**Work request**:
Transcribe the entire listing faithfully; every line must match the original.

** Supplied data follows **

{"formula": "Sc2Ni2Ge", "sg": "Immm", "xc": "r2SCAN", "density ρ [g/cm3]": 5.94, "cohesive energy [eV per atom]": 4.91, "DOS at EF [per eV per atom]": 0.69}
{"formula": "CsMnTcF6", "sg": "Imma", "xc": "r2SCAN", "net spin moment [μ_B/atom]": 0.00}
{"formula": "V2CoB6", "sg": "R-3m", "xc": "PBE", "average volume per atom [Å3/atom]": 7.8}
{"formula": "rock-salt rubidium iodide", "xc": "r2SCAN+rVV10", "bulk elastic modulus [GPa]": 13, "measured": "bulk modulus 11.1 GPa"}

** End of Supplied data **

**Task answer**:
{"formula": "Sc2Ni2Ge", "sg": "Immm", "xc": "r2SCAN", "density ρ [g/cm3]": 5.94, "cohesive energy [eV per atom]": 4.91, "DOS at EF [per eV per atom]": 0.69}
{"formula": "CsMnTcF6", "sg": "Imma", "xc": "r2SCAN", "net spin moment [μ_B/atom]": 0.00}
{"formula": "V2CoB6", "sg": "R-3m", "xc": "PBE", "average volume per atom [Å3/atom]": 7.8}
{"formula": "rock-salt rubidium iodide", "xc": "r2SCAN+rVV10", "bulk elastic modulus [GPa]": 13, "measured": "bulk modulus 11.1 GPa"}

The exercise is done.